HARTFORD, Conn. – HARTFORD, Conn. (AP) — A state prosecutor told a jury Wednesday that Hartford Mayor Eddie Perez abused his office for personal enrichment, while the mayor's lawyer said prosecutors have no evidence to prove allegations he attempted extortion and accepted a bribe.
"He abused his power for his benefit," Michael A. Gailor, executive assistant state's attorney, said in closing arguments.
Gailor said Perez accepted $40,000 in home improvements such as granite kitchen countertops, a custom-made vanity, electrical work and a Jacuzzi without paying for the work or initially even asking for a bill.
Only when rumors circulated about the work at his house did Perez ask for a bill, which was cut in half, Gailor said. Less than two hours after he was questioned about it by authorities, Perez sought a loan to pay the bill, the prosecutor said.

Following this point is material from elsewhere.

At the ML-r²SCAN level, largely disordered LuZr on an amorphous alumina substrate, with 4.5 interfacial O atoms per nm² (remark: a learned potential made the glass; this method failed a lab check) shows an effective work function of 3.29 eV. According to ML-r²SCAN, crystalline NbTc on an amorphous hafnium oxide substrate, with 2 interfacial O atoms per nm² (remark: a learned potential made the glass; this method failed a lab check) has an effective work function of 4.05 eV. According to ML-r2SCAN+rVV10, Be(IO$_{3}$)$_{2}$ (C2/c) has an electron effective mass of 1.54 m_e. According to ML-r2SCAN on a learned potential's paths, B$_{\mathrm{i}}$ diffusion in AlB$_{2}$ (aluminium diboride) (P6/mmm) (path: the easiest) has a migration barrier of 0.56 eV. According to ML-r2SCAN with hybrid band edges, the amorphous La$_{0.6}$Hf$_{0.4}$O$_{1.7}$–ML molybdenum ditelluride interface (remark: a learned potential made the glass; this method failed a lab check) has an electron barrier of 2.94 eV. According to ML-r2SCAN+rVV10, quasi-harmonic to first order, Mn$_{3}$Te$_{4}$Se$_{2}$ (C2/m) has a mean linear thermal expansion at 300 K by r2SCAN of 16.8 10⁻⁶/K. At the ML-r²SCAN level, amorphous Ta55Ca29Te16 oxide (remark: a learned potential made the glass) shows a static dielectric constant of 16.7. According to ML-r2SCAN+rVV10, amorphous 71.8ZnO–25Ga$_{2}$O$_{3}$–3.2In$_{2}$O$_{3}$ (mol%) (remark: a learned potential made the glass) has a density of 5.44 g/cm³. At the ML-r2SCAN+rVV10 level, PrZnSe (F$\bar{4}$3m) shows a formation energy of -1.14 eV/atom. At the ML-DD-r2SCANH with spin-orbit coupling level, Sr$_{2}$NiTeO$_{6}$ (P2$_{1}$/c) shows a predicted band gap of 4.84 eV. At the ML-r²SCAN level, the interface between titanium aluminum carbide 312 and gallium nitride (0001) shows an interface energy of -2.06 J/m². At the ML-r2SCAN+rVV10 level, platinum(001) on an yttrium orthoaluminate (100) substrate (remark: this method failed a lab check) shows a work of separation of 1.57 J/m². At the ML-r²SCAN level, the (001) face of NaPSe$_{3}$NH$_{3}$ (P2$_{1}$/c) (from the bulk band edges) shows an ionization potential of 5.35 eV. According to ML-r²SCAN, GeCN$_{3}$H$_{6}$I$_{3}$ (P2$_{1}$/c) has a mean lattice thermal conductivity with one isotope of each element at 300 K by the Boltzmann equation in r2SCAN of 0.78 W/(m K). At the ML-r2SCAN with HSE06 band edges level, a vacant Ca site (VCa) in CaSc$_{2}$ZrO$_{6}$ (R3) (Δμ at the growth limit of lowest defect ΔH$_{f}$) (remark: further charges may be stable) shows a formation energy with Fermi level in mid gap of 0.31 eV. According to ML-r²SCAN, H$_{4}$Ca$_{3}$Ti$_{3}$Nb$_{2}$O$_{16}$ (Cm) has a shear modulus of 44.6 GPa. At the ML-r²SCAN level, CaAg$_{2}$Al (Pnma) shows a shear modulus of 25.9 GPa. At the ML-r2SCAN+U+rVV10 level, Al$_{2}$MnSnO$_{6}$ (Imma) shows a formation energy of -2.65 eV/atom. According to ML-r2SCAN+rVV10, tin(100) on a beryllium aluminate (101) substrate (remark: this method failed a lab check) has a work of separation of 0.63 J/m². At the ML-r²SCAN level, the interface between HfNi$_{2}$Ga and AlGaAs$_{2}$(110) shows an interface energy of 0.75 J/m². At the ML-r²SCAN level, SrGeO$_{2}$ (Pmc2$_{1}$) (at a temperature of 300 K) shows an isotopically pure lattice thermal conductivity of 4.8 W/(m K). At the ML-r2SCAN and r2SCAN+rVV10 level, CsLuCd$_{2}$Ir$_{2}$S$_{7}$ (Cmcm) shows an electronic permittivity of 7.07. At the ML-HSE06, on the structure from r2SCAN+rVV10 level, C12H18N2O2 (C2/c) shows an electronic permittivity in HSE06 of 2.62. At the ML model of a learned potential level, a-Al$_{0.5}$Ge$_{0.5}$O$_{1.105}$N$_{0.43}$ shows a density of 3.53 g/cm³. At the ML-r²SCAN level, Sr$_{4}$Sn$_{11}$NbO$_{16}$ (P1) shows a predicted band gap of 0.58 eV. According to ML-HSE06, CsF (caesium fluoride) (P6$_{3}$/mmc) has a predicted band gap of 7.35 eV. At the ML-r2SCAN+rVV10 level, P42/nmc ZrO2(100) on P6/mmm Li3N(10-10) (remark: this method failed a lab check) shows a work of separation of 1.87 J/m². At the ML-r2SCAN+rVV10 level, amorphous 72SiO$_{2}$–14SrO–9GeO$_{2}$–5MgO (mol%) (remark: a learned potential made the glass) shows a Young's modulus of 64 GPa. According to ML-r2SCAN, from the Fermi surface, Zr$_{2}$TaNb$_{2}$AlPt$_{3}$ (P4/mmm) has a mean plasma frequency of 4.15 eV. At the ML-r2SCAN+rVV10 with HSE06 band edges level, P63/mmc Dy(10-10) on R3m MoS2(0001) (remark: this method failed a lab check; 4f levels left out) shows an electron barrier of 0.54 eV. According to ML-r2SCAN, quasi-harmonic to first order, Nb$_{3}$Te$_{4}$ (C2/m) has a mean linear thermal expansion at 300 K by r2SCAN of 11.8 10⁻⁶/K. At the ML-r²SCAN level, the interface between ScRh and Cd$_{2}$SeTe(001) shows an interface energy of 0.10 J/m².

"He wanted a bill, so he could say he was billed for it," Gailor said.
Perez lied to investigators about having paid for the work "because he knew what he had done was not legal," he said.
In return for the home improvement work, contractor Carlos Costa received help from Perez to keep a $2.4 million city construction project, Gailor said.
"That was a heck of an investment for Mr. Costa," he said.
Defense lawyer Hubert Santos said prosecutors lack evidence to prove their case.
"Is Eddie Perez a crook, or is he an honest guy?" he asked. "You don't have many crooks going to city hall every morning working, working, working."
Santos told the jury that Costa had no need to bribe the mayor because the two men were friends and political allies at the time.
"If he had a legitimate problem, he could get on the phone with Eddie Perez," Santos said.
Costa also was charged. He told authorities he didn't expect to get paid for the home improvements because that was the "cost of me doing business with the city," according to an arrest warrant affidavit.
Santos said Costa earned the $2.4 million and did not receive it as part of a bribe. He said Perez failed to pay for the work because he was distracted by his wife's illness at the time, which also required a financial commitment along with the home improvement tab.
Perez showed "bad judgment" by hiring a city contractor to do work at his home, but no bribe was ever made, Santos said.
Santos also attacked the credibility of developer Joseph Citino, a witness during the trial. Perez and former state Rep. Abraham Giles are accused of trying to extort $250,000 from Citino, who wanted to purchase and develop city-owned property.
Giles has denied the charges; the criminal case against him is pending.
Gailor said Citino has accepted responsibility for his earlier crimes and did nothing wrong in the matter involving Perez.
Perez said before the start of the court session that he wants the trial behind him.
"I'm just looking forward to getting back to a normal life and being a good mayor," he said.
Jurors deliberated for a short time Wednesday afternoon, then went home. Deliberations were expected to resume Thursday morning.